It’s Restaurant Week here in we-all-know-where-but-I’m-not-saying-it. A week or two ago a fellow grad student sent an e-mail to a small group of womenfolk to see if anyone wanted to take advantage and do dinner tonight. I was up for it initially. When I saw that the best reservation we could get was for 8:30, I kind of already knew how that would play out. (Me and late plans don’t mix.) But part of me still wanted to give it a go, so I decided to wait and see.

I just e-mailed to cancel.

Bedtime-related excuses aside, I’ve realized that since coming here I’ve done the opposite of what one should do to build a social network, and that hasn’t been an accident. Case in point: I live 20 minutes away from campus. This kind of distance is trivial in many places but in WAKWBINSI means that almost every guest arriving to a ‘ladies’ night in’ I hosted at my place in December commented on how “far” I live. Living outside of town works well for a lot of reasons–more house for the money; when I leave campus, I can really leave campus; and I’ve never had to think about football traffic or undergrad neighbors–but has also made me an infrequent attender of happy hours and other similar gatherings.

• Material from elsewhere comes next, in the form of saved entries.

When W3SiN6 (space group P63/mcm) is calculated with DFT (r2SCAN), the computed bandgap is 0.00 eV.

First-principles data

formula, space group, method, C33 [GPa], C44 [GPa], Poisson's ratio from the Hill-averaged bulk and shear moduli, polycrystalline longitudinal sound velocity [km s⁻¹], shear sound speed (polycrystalline) [km s⁻¹], elastic-constant Debye temperature TD [K], expt.
wurtzite CdTe, P63mc, LAK, 69.92, 11.91, 0.326, 3.246, 1.651, 164.4, "CdTe (phase not stated): Debye temperature = 158 K (bulk value); CdTe (zincblende, F-43m): Poisson's ratio = 0.41, longitudinal speed of sound = 3.35 km/s, transverse speed of sound = 1.7 km/s (300 K)"
tetragonal ordered Ba0.5Sr0.5F2, #123, PBE, 103.1, 24.33, 0.301, 4.589, 2.449, 307.3, -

Calculated properties

Crystal & Symmetry & Case & Functional & Result \\
\hline
WThSi2 & No. 62 & (110)-oriented surface & DFT (LDA) & surface energy σ 1.89 J/m² \\
V2ScYO8 & No. 119 & - & DFT-r2SCAN & volume per atom 12.5 A^3/atom \\
Sn2Hf2C & No. 164 & - & DFT-r2SCAN & volume per atom 20.6 A^3/atom \\
Tl2SeO4 & No. 62 & - & r²SCAN+rVV10 & total magnetic moment per atom 0.00 μB per atom \\
In2CoFe4 & No. 166 & (10-14)-oriented surface & DFT-r2SCAN & surface energy σ 1.50 J/m² \\
MnLaCsSe3 & No. 63 & - & DFT-r2SCAN & E_f -1.73 eV per atom \\
Ni3B & No. 62 & - & a learned potential, quasi-harmonic to first order, on a structure that the potential relaxed and DFT didn't & direction-averaged linear CTE at room temperature (MLIP) 10.1 ppm/K; mean linear thermal expansion coefficient from 300 to 1000 K predicted by a machine-learning potential 11.3 ppm/K; MLIP-predicted mode-averaged Gruneisen parameter at room temperature 1.82; (∂P/∂T)_V at room temperature from a machine-learned interatomic potential 6.81 MPa/K; axial thermal expansivity along a at room temperature using a machine-learned force field 12.2 ppm/K; MLIP-predicted axial thermal expansion coefficient α_b at room temperature 9.2 ppm/K \\
Y6In3O2 & I4/mmm & - & RPA on RPBE's orbitals, for r²SCAN+rVV10's lowest face & E_surf (RPA) 0.86 J/m² \\
Ag7Ba8LiTe8F8 & No. 119 & (102)-oriented surface & r²SCAN+rVV10 & surface energy σ 0.52 J/m² \\
TiAg40Si7O32 & No. 8 & - & r²SCANh & total magnetic moment per atom 0.00 μB per atom \\
HgCaBaTe3 & No. 63 & - & r²SCAN+rVV10 & E_f -1.39 eV per atom \\
Ga15Mg2Sr2 & No. 166 & - & DFT-r2SCAN & E_f -0.18 eV per atom \\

Computed values

| compound | space group | case | theory | remark | result |
|---|---|---|---|---|---|
| rhombohedral titanium niobium vanadium nitride Ti2NbVN4 | R3m | +3% biaxial strain in the (10-10) plane, other dimensions held | BLYP | - | average DOS within approximately ±0.2 eV of the Fermi level 0.558 states/eV per atom |
| orthorhombic Zn3PAs | Cmme | - | PBEsol | - | average DOS within approximately ±0.2 eV of the Fermi level 0.194 states/eV per atom |
| Cr3Ge | Pm-3n | - | SCAN | - | average DOS within approximately ±0.2 eV of the Fermi level 0.702 states/eV per atom |
| hexagonal gold germanide Au2Ge | P63/mmc | on the lattice of Au2In | AM05 | - | average DOS within approximately ±0.2 eV of the Fermi level 0.311 states/eV per atom |
| monoclinic tantalum tungsten carbide Ta4WC5 | C2/m | - | PBEsol | - | average DOS within approximately ±0.2 eV of the Fermi level 0.324 states/eV per atom |
| rhombohedral Co-Pt-Cu compound Co2PtCu4 | R3m | - | PBE | - | average DOS within approximately ±0.2 eV of the Fermi level 0.764 states/eV per atom; spin polarization ratio near the Fermi energy -57.08 %; highest spin magnetic moment among all atomic sites 1.711 Bohr magnetons |
| monoclinic zinc tin telluride Zn3Sn2Te5 | C2/m | - | PBEsol | - | average DOS within approximately ±0.2 eV of the Fermi level 0.233 states/eV per atom |
| Nb2S3Se | - | sheet | PBEsol | - | average DOS within approximately ±0.2 eV of the Fermi level 0.794 states/eV per atom |
| monoclinic Ag-Cu-Sn compound Ag2CuSn | P21/m | -1.2% biaxial strain in the (001) plane | PBE | doubtful: the k-mesh, or the interpolation on it, may be too coarse | average DOS within approximately ±0.2 eV of the Fermi level 0.260 states/eV per atom |
| CoPdO2 delafossite | - | - | PBE | doubtful | average DOS within approximately ±0.2 eV of the Fermi level 0.191 states/eV per atom; average Fermi velocity 4.440 10⁵ m/s |
| SnHfSSe3 | - | two-dimensional (2D) nanosheet | PBE | - | average DOS within approximately ±0.2 eV of the Fermi level 0.182 states/eV per atom |
| tetragonal Hf-Ag-In compound Hf2AgIn | P4mm | - | PBE | - | average DOS within approximately ±0.2 eV of the Fermi level 0.638 states/eV per atom; average Fermi velocity 3.683 10⁵ m/s |
| trigonal Au-In compound AuIn2 | P-3m1 | - | PBE | - | average DOS within approximately ±0.2 eV of the Fermi level 0.400 states/eV per atom; average Fermi velocity 10.75 10⁵ m/s |
| orthorhombic Ti-Mo compound TiMo | Cmmm | -1.6% uniaxial strain along [010] | PBE | - | average DOS within approximately ±0.2 eV of the Fermi level 1.280 states/eV per atom; average Fermi velocity 4.267 10⁵ m/s; E_strained − E_unstrained 2.050 meV per atom; longitudinal stress in uniaxial tension (+) or compression (−) -2.128 GPa |
| tetragonal Sn-Bi compound SnBi | I-4m2 | +2.4% biaxial strain in the (100) plane | PBEsol | - | average DOS within approximately ±0.2 eV of the Fermi level 0.536 states/eV per atom; average Fermi velocity 11.57 10⁵ m/s; avg. in-plane stress (+ = tension) 0.672 GPa |
| cubic Sr-Pb compound SrPb3 | Pm-3m | +3% biaxial strain in the (111) plane, other dimensions held | r²SCAN | - | average DOS within approximately ±0.2 eV of the Fermi level 0.370 states/eV per atom; E_strained − E_unstrained 14.69 meV per atom; avg. in-plane stress (+ = tension) 2.358 GPa |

That? That’s not really true. If I’d found some fast friends or other people that I just really enjoyed being around en masse, I’d make the trip. (And in fact, I do and have for semi-regular brunch dates with an astronomer friend.) No, what’s really up is that, aside from the rare and marvelous occasions in which that chemistry is just there, in the grown-up world making friends takes work. It’s an investment. And I just haven’t been willing to put in the effort to build up that kind of love for people knowing that in relatively short measure, we’ll all part ways. Uprooting myself to move here was devastating in a way that I’d never experienced. So I think the internal logic goes- who the hell would knowingly sign up for that?

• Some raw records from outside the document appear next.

Simulation summary

| compound | symmetry | functional | remark | result |
|---|---|---|---|---|
| Al3PtTi2 | P63/mmc, hexagonal | EAM (force field) | doubtful: it relaxed to a cell whose proportions differ from the given one's by over 8% | modulus of rigidity (Hill average) 21.30 GPa; VRH-averaged elastic modulus E 59.63 GPa; C11 130.1 GPa; C12 78.94 GPa; C13 85.42 GPa; C33 132.5 GPa |
| half-Heusler AsIrTi | - | r2SCAN meta-GGA | - | modulus of rigidity (Hill average) 69.69 GPa; VRH-averaged elastic modulus E 185.8 GPa; C11 255.0 GPa; C12 150.9 GPa; C44 84.73 GPa; Poisson's ratio from the Hill-averaged bulk and shear moduli 0.333 |
| C2CdN2S2 | C2/c, monoclinic | PET-MAD-S 1.6 (machine-learned potential) | - | modulus of rigidity (Hill average) 6.29 GPa; VRH-averaged elastic modulus E 16.33 GPa; Poisson's ratio from the Hill-averaged bulk and shear moduli 0.297; isotropic aggregate VP 2.771 km/s; transverse elastic wave velocity in the polycrystal 1.489 km/s; θD from the mean sound velocity 185.2 K |
| CsCuTiSe3 | P21/m | PET-OMAD-S (machine-learned potential) | - | modulus of rigidity (Hill average) 18.91 GPa; VRH-averaged elastic modulus E 47.91 GPa; highest phonon frequency at q = 0 for the cell used in the calculation 285.5 cm⁻¹; Poisson's ratio from the Hill-averaged bulk and shear moduli 0.267; isotropic aggregate VP 3.325 km/s; transverse elastic wave velocity in the polycrystal 1.875 km/s |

Computed values

RbBeCl3 (Cmc2_1), neutral F_{i}, calculated in a cell of 30 atoms; GGA-PBEsol; cell spin magnetic moment: 1 μ_B; maximum local spin moment: 0.226 μ_B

DFT results

## amorphous In-Ga-Zn oxide (In:Ga:Zn = 5:1:6), O atom (bonded to 2 In and 2 Zn at 1.99 to 2.36 Å), defect-free, quenched sample 4
HSE06 on r2SCAN geometries results
remark: such values missed their lab check; a learned potential made the glass
quadrupole coupling C_Q of ¹⁷O: 3.33 MHz

## cubic SrTiO3 (Pm-3m), interstitial Ta, with the pure elements as reservoirs
HSE06 results
remark: a lower state may be missing; an unsure finite-size correction; a hybrid suits this metal reservoir poorly; not checked against measurements
formation energy with Fermi level in mid gap: -1.77 eV
most stable charge with Fermi level in mid gap: 5 e
formation energy with Fermi level at valence band top (charge +5): -10.09 eV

| Compound | Space group | Case | Functional | Remark | Substitutional energy [eV] |
|---|---|---|---|---|---|
| blue gold (AuIn2) | - | Ag substituting for In (Ag_In), on 1 of 16 sublattice sites | r²SCAN | doubtful | 0.51 |
| YTaGe | #129 | Sb substituting for Ge (Sb_Ge), on 1 of 8 sublattice sites | r²SCAN | - | 0.10 |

It’s weak, I know. And I have, without a doubt, missed out on fun times with good, smart people. Also, though I am by nature solitaria and generally quite happy that way, I’m pretty sure that my ability to interact with people close to my age in a non-professional setting has suffered–seriously, I think something has atrophied, and that is not a good look.

So slowly but surely, I’m going to start to try. Maybe not so much here, but still. It’s time to live a full life again. Looking forward to it.

3 responses »

  1. I never really connected with the students in my cohort. I did connect with people in other programs within the Ed School, but that was partly because a good friend (who I also had a long-term crush on) was in that program. That program also had another guy I soon began to crush on. Um… lots of connections are made that way.

    Anyway, since I was staying at the same school/in the same city, I knew a lot of people and didn’t really want to make new friends. I already had my support system. I didn’t live in the grad student housing like the others. I don’t know how much different my grad school experience would have been if I’d connected more with those women and man (9 to 1 ratio).

    I did connect much more to the next cohort and the other people who share my advisor.

  2. It sounds like you ended up with a nice bunch of friends- and it’s really nice that there were those pre-established relationships with friends and family to sustain you as you were building them.

    Our program does some things that I think reinforce boundaries between cohorts, which is not to say that you can’t make friends with newer students- but I think it happens less frequently. Our cohort was pretty socially active, but most of the people whose company I most enjoyed were farther along and were also parents of young children, which meant making the most out of time together in classes and meetings since additional outings can be that much more complicated to pull off.

    (I was so happy to see that you’re drafting chapters, btw.. can you see the end?)